Atheism is now being associated with sexism in a way which it really shouldn't. Part of that is a tendency for some male atheists to sexualise women way out of context without being taken to task at all. His own website has in the past been an old boys school where women were discussed in terms of their sexiness or otherwise regardless of what the issue was or what they had to say. I recall it linking to an interview with him and a female scientific presenter on the evolution of the eye. Less than half way down the comments section the men were saying how sexy she was etc, culminating in one imagining christians masturbating over her and how that would be a good route into atheism. And just guess what this scientist was wearing? Jeans and a jumper, Richard Dawkins was showing more flesh.
Appearing in playboy set them all off again and brought casual sexism back to his site. He should have had more sense, it didn't improve his standing with men at all and damaged it with a lot of women.
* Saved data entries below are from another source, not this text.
At the DFT (r2SCAN) level, CeAgGe (P63mc) shows a magnetic moment of 0.00 μB per atom.

According to DFT (r2SCAN), LiBaCuF6 (P312) has a ΔHf of -2.88 eV per atom.

According to DFT (r2SCAN), Rb2BeGeO4 (Fddd) has an average volume per atom of 16.9 Å³ per atom.

At the DFT (r2SCAN) level, ScMg2Pd2 (C2/m) shows a size of the Mg NMR quadrupolar coupling CQ of 1.80 MHz, a max. NQR freq. (Mg) of 0.515 MHz, a main component Vzz of the EFG tensor at Pd of -6.10 ×10²¹ V/m², an asymmetry parameter of the electric field gradient at Pd of 0.56, a size of the Pd NMR quadrupolar coupling CQ of 97.4 MHz and a max. NQR freq. (Pd) of 27.7 MHz.

According to r2SCAN+rVV10, BaEuI4 (C2/c) has a saturation magnetization of 0.30 T.

At the hybrid DFT (HSE06) level, Cu2InAlSe4 (I-4) shows a theoretical lowest direct bandgap of 1.47 eV and a theoretical band gap in the presence of spin-orbit coupling of 1.44 eV.

According to DFT (r2SCAN), Ca3Ag8Au (R3m) has an interband contribution to ε2 at 3 eV of 3.5 and an interband contribution to ε2 at 5 eV of 4.0.

At the r2SCAN+rVV10 level, Fr2Cu2HfSe4 (C222) shows an average Fr Bader charge of 0.79 e, an average Cu Bader charge of 0.32 e, an average Hf Bader charge of 1.87 e and an average Se Bader charge of -1.02 e.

The recent olympics was the first in which all countries had to include women athletes, meaning that for the first time women from Afghanistan, Saudi etc were braving real dangers at home to compete. In that same week the parents of a muslim woman in the UK were jailed for her murder for standing up for her rights and Pussy Riot were in court. There was no reason for his website to include those facts, it isn't a feminist site after all, and it didn't disappoint in that it didn't. BUT in that same week Richard Dawkins linked to a protest on you tube where some youngish women had taken their tops off painted sharia on their breasts and had run past the olympic arena. An event of such undewhelming insignificance it appeared nowhere else. So why bother with that if not the others? Other than they were topless and it gave some of the men there another chance to comment on their looks. If he'd wanted protests against sharia he only needed to look in the stadium where there were women doing things other than titillating. Again alone that was not an issue, alongside everything else it was. And again should have alerted him to the problems with appearing in playboy.
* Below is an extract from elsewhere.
formula & space group & functional & result & experiment \\
\hline
rock-salt AgCl & Fm-3m & rev-vdW-DF2 & density 5.62 g/cm³ & density 5.56 g/cm³ (cerargyrite, given as specific gravity) \\
lead selenate & I4$_1$/a, #88 & r²SCAN & density 6.75 g/cm³; energy above competing phases 11 meV/atom; cohesive energy 3.82 eV/atom & PbSeO4 (P21/c): density 6.37 g/cm³ (293 K) \\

Of course fully dressed women do appear on his website, but preferably in burkhas as victims of oppresion. Other than that they only seem to feature when they become impossible to ignore. Like Malala Yousafzei, who incicdently didn't appear till she was shot despite having been blogging about girls education in Pakistan for ages.
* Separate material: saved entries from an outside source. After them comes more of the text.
DFT results

crystal; space group; case; method; remark; result
Sc4P2SbAsO16; Immm; -; SevenNet-0 (machine-learned potential); -; V/N 10.6 Å^3/atom
BaRh4O8; R-3m; substitutional P impurity at the O site (P_O) (site 1 of 2), site fraction 1/16; r2SCAN+rVV10; -; substitution energy 1.89 eV
LaCuRhGe2; I-4m2; (100) surface, t_film = 8.4 Å; HSE03; doubtful: it includes the strain energy of another functional's geometry; surface energy σ 1.21 J/m²
avogadrite (KBF4); Pnma; (100) surface, t_film = 13.0 Å; DFT-LDA; doubtful: it includes the strain energy of another functional's geometry; surface energy σ 0.30 J/m²
Ba4Sn11Ge; Imm2; -; MACE-MPA-0 (machine-learned potential); -; "shear modulus (VRH average) 17.42 GPa; Young's modulus (Voigt–Reuss–Hill average) 44.94 GPa; highest phonon frequency at q = 0 for the cell used in the calculation 144.6 1/cm; ΔH_mix relative to BaGe3 (I4/mmm) and BaSn3 (I4/mmm) 0.838 meV per atom; Hill-averaged Poisson ratio 0.290; longitudinal sound velocity v_l (polycrystalline) 3.064 km s⁻¹"
Ba2OsHO6; Cm; substitutional La impurity at the Ba site (La_Ba), site fraction 1/10; HSE; not the ground state; "computed ε(lowest unoccupied) − ε(highest occupied) 1.075 eV; total magnetic moment per cell 6 Bohr magnetons; max. atomic spin moment m_s 0.949 Bohr magnetons"
CeO; Fm-3m; (001) surface, t_film = 12.3 Å; HSE03; doubtful: it includes the strain energy of another functional's geometry; surface energy σ 1.13 J/m²
TiVO4; P212121; -; r²SCAN; -; computed electronic band gap 0.28 eV
YAu2Al4Si; P4/nmm; -; r²SCAN; -; "a-axis lattice constant 5.921 Å; c-axis lattice parameter 8.405 Å"
Al4As3Sb; Cm; Si substituting for As (site 3 of 4), 1 in 12; MACE-MPA-0 (machine-learned potential); -; substitution energy 1.55 eV
hexagonal Ga2S3; -; substitutional Ge impurity at the S site (Ge_S) (site 3 of 3), site fraction 1/18; r2SCAN+rVV10; -; substitution energy 2.36 eV
tetragonal PbTiO3; P4mm; Mn substituting for Ti, 1 in 8; r²SCAN; -; substitution energy 4.54 eV
TaMoN; P4/nmm; (101) surface, t_film = 8.6 Å; r²SCAN; -; surface energy σ 3.43 J/m²
GaAlS3; R32; neutral Ga vacancy (V_Ga), 40-atom supercell, referenced to the pure elements; r²SCAN; -; E_f 5.07 eV
MgCu2SiS2Se2; Fmm2; (110) surface, t_film = 13.8 Å; HSE; -; ionization energy 6.28 eV
CrRh2; I41/amd; (001) surface, 5.6 Å film; GGA-PBEsol; -; surface energy σ 3.02 J/m²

I think he may well be the problem. I don't know if its correct but he is now seriously giving the impression that he thinks women should be either jolly totty with their tits out for men to ogle or victims of religious oppression - and that is a bit of an anachronism in this day and age - or should be. He may be sexist or just too arrogant to admit he's in the wrong ever but I wish he weren't the spokesperson for atheism anymore. He has become atheisms sacred cow and just I wish someone with a more up to date attitude to women and far less arrogance could take those reins. Like PZ Myers for example.